We bought a new TV this weekend, Mariah and I. We went out to Target intending to return some things, look at some others, and maybe look at the TVs. We've been talking about a new TV for a while--the one we had was bought at Sears in 1989 (maybe early 1990), and had decided to provide its own letterboxing for almost everything. Only the letterbox simply cut off the top of the picture. It was great for watching people hit ground balls, not so good for anything else. The debates were amusing--no one had a head. Sometimes the head appeared but the neck was somehow folded so the head just sat on top of the foreshortened body. You get the idea. It was unreliable. Frustratingly, it would sometimes work for hours in a row, then inexplicably shrink the picture just as you were getting used to the idea that it might work. That finally got old. Especially when Mariah just began borrowing my computer to watch DVDs.
We didn't get the TV at Target. They have lots of cheap TVs, any one of which would probably have been just fine, but they are huge. To get a TV with a 20+ inch screen anymore it seems you have to be willing to have something, oh, three or four feet deep. We have a small living room. We wanted something not so huge. We wanted the TV not to take over the living room, not to be the focal point. These big hulking things would have demanded attention, would have dominated the room.
So, in an irony that is lost on none of us, we ended up buying a far pricier flat-panel TV at Circuit City.
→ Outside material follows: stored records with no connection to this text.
Simulation summary

polar orthorhombic (Pca21) Hf0.5Zr0.5O2 with Ge on 9.38% of the cation sites (stress-free, one quasi-random Zr15Hf14Ge3O64 cell, single domain, axis 1 the long one and 3 along the polarization as counted from fluorite) was studied in r2SCAN (remark: not checked against measurements), where its C11 equals 243 GPa, its C22 equals 381 GPa, its C33 equals 379 GPa, its C23 equals 134 GPa, its C13 equals 67 GPa and its C12 equals 104 GPa.

Within PBE0-D3(BJ)//ωB97X-D3(BJ), the Br-loss channel forming NbO2⁻ in DEA to gaseous NbO2Br (remark: not checked against measurements) is found to have a 0 K thermochemical limit for the reaction of 2.39 eV.

HfCl4 adsorbed on a full inhibitor layer of bis(dimethylamino)dimethylsilane (bound by SiMe2(NMe2)2 + H* → SiC4H12N* + C2H7N; 2.3 per nm²) on hydroxylated m-ZrO2(-111) surface (4.5 bridging OH/nm²) (1.33 nm² surface unit cell, gas-phase pressure of 10 Pa) was studied in transition-state theory on optB88-vdW//r2SCAN+rVV10 (remark: not checked against measurements; the reference layer relaxed to a lower form; with estimated vibrations), where its log10 θeq of the intact molecule at 250 °C, neglecting reactions equals -9.0.

A defect pair of substitutional tin on the gallium site and hydrogen in an interstitial position in IGZO (space group P2/m) (cation-ordered structure, total magnetic moment 1 μB for q = +1 and 0 μB for q = 0, metastable configuration at q = 0) was studied in HSE06 (remark: one charge is never the lowest (negative U); the pair isn't bound at some charges), where its charge-state transition level (+1/0) referenced to the VBM equals 2.61 eV and its charge-state transition level (+1/0) under the CBM equals 0.41 eV.

the gas-phase reaction SiCl3(NHMe) → SiHCl3 + HN=CH2 was studied in transition-state theory on ωB97M-V//PBE0-D3(BJ) (remark: not checked against measurements), where its log10 of the HPL rate constant k∞ in s⁻¹ at 200 °C equals -24.7, its log10 of the HPL rate constant k∞ in s⁻¹ at 300 °C equals -18.2 and its log10 of the HPL rate constant k∞ in s⁻¹ at 400 °C equals -13.6.

the gas-phase abstraction Ru(dmpd)2 + OH → Ru(CH3C(CH2)CHC(CH2)CH2)(dmpd) + H2O (dmpd: 2,4-dimethylpentadienyl) was studied in transition-state theory with Eckart tunneling on ωB97M-V//ωB97X-D3(BJ) (remark: not checked against measurements; overstated, as the saddle lies below the reactants), where its log10 of the per-collision reaction probability at 100 °C in the high-pressure limit equals -0.9, its log10 of the per-collision reaction probability at 200 °C in the high-pressure limit equals -1.5, its log10 of the per-collision reaction probability at 300 °C in the high-pressure limit equals -1.9 and its log10 of the per-collision reaction probability at 400 °C in the high-pressure limit equals -2.1.

Na adatom on freestanding 1H-MoS2 (monolayer, ε = 2% biaxial tension) with one S vacancy on each side, nearest to each other was studied in rev-vdW-DF2 on r2SCAN+rVV10 geometries (remark: the same calculation in r2SCAN+rVV10 missed its lab check), where its binding energy at the most stable site, relative to the free atom (positive = bound) equals 2.24 eV, its transition-state energy for penetration relative to the free atom equals 2.78 eV, its energy of the most strongly bound site measured from the adatom state on the pristine sheet equals -0.75 eV and its ΔETS for passing through the sheet (ref. adatom on pristine sheet) equals 4.28 eV.

the aqueous cleavage of the Si-Si bond of Si(OH)-Si under the dimer of a nine-atom cage cut from Si(100) and capped with H (a cluster model of silicon) by water (3 additional explicit water molecules, pure water, direct pathway without an adduct) was studied in ωB97M-V/SMD//B3LYP-D4 (remark: this method missed its lab check; the change with temperature is unreliable), where its maximum Gibbs energy rise from the reactants or any minimum to a later transition state at 80 °C equals 100.4 kJ/mol, its decadic logarithm of the Eyring–Polanyi rate per bond in s⁻¹ at 80 °C in neat water equals -2.0, its maximum Gibbs energy rise from the reactants or any minimum to a later transition state at 160 °C equals 114.7 kJ/mol and its decadic logarithm of the Eyring–Polanyi rate per bond in s⁻¹ at 160 °C in neat water equals -0.9.

Within PBEsol + Boltzmann transport with electron-phonon scattering, half-Heusler SnInLi (remark: the same calculation in r2SCAN missed its lab check) is found to have a ρph(295 K) of 21.2 micro-ohm cm and a phonon-limited electron mean free path at 295 K, calculated as ρλ divided by the phonon-limited resistivity of 41.8 nm.

Within RPBE//rev-vdW-DF2, the decomposition of chemisorbed or physisorbed AlH(CH3)2F to surface-bound AlH(CH3)2 and F on Al/Rh-terminated RhAl(110) (remark: a pose with a barely broken bond is lower) is found to have an ETS − EIS, with the adsorbed reactant as initial state of 0.76 eV.

Substitutional osmium on the aluminum site in wurtzite aluminum nitride (space group P6_3mc) (lowest-energy structure taken separately for each charge) was studied in HSE06 (remark: not checked against measurements), where its ΔE_form at ε_vol = -1.5% (hydrostatic), q = -1, EF at VBM equals 120 meV, its ΔE_form at ε_vol = +1.5% (hydrostatic), q = -1, EF at VBM equals -119 meV, its formation enthalpy change of the defect in charge state -1 with -2% equibiaxial strain in the (001) plane, Fermi energy at the valence-band edge equals 673 meV, its formation enthalpy change of the defect in charge state -1 with +2% equibiaxial strain in the (001) plane, Fermi energy at the valence-band edge equals -694 meV, its change in defect formation energy at -1% strain under uniaxial stress along [100] for charge state -1, most favorable orientation, Fermi level at the VBM equals 122 meV and its change in defect formation energy at +1% strain under uniaxial stress along [100] for charge state -1, most favorable orientation, Fermi level at the VBM equals -131 meV.

β-Ga2O3 (C2/m) with Ce on 2.5% of the Ga sites (9.5×10²⁰ cm⁻³) (periodic array of neutral dopants, site beside 6 O, at the undoped r2SCAN lattice, no spin-orbit coupling) was studied in r2SCAN (remark: not checked against measurements; dopant states pin the Fermi level, so the carrier count is an estimate), where its EF − EC (rigid-band approximation, undoped host at the same electron concentration) equals 0.532 eV and its N(EF) of the undoped host with rigid bands filled to the same electron concentration equals 9.2e+20 per eV per cm³.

Yes, we spent more than twice as much money on a TV than we needed to, because we don't want TV to be too important. Um, right. Anyway it's really cute and you can see the whole picture and it's not too obtrusive. And it's a good thing Mark and I are both working, so we can pay for things like this. It's also a good thing, I think, that he was busy on Saturday when Mariah and I went out--we made the decision all by ourselves, and though it took trips to four stores, we were still relatively efficient and decisive. That might not have been the case if we'd all gone together.
We still need a new refrigerator (this one is over ten years old, but we're not quite sure how much more...because we can't remember, not because we didn't buy it ourselves). And a new stove, probably--we've been in this house ten years now, and the stove was surely nowhere near new when we moved in. But the stove is the least of our worries--it's merely ugly, while the fridge is dripping inside and will probably not keep things cold much longer. Blecch.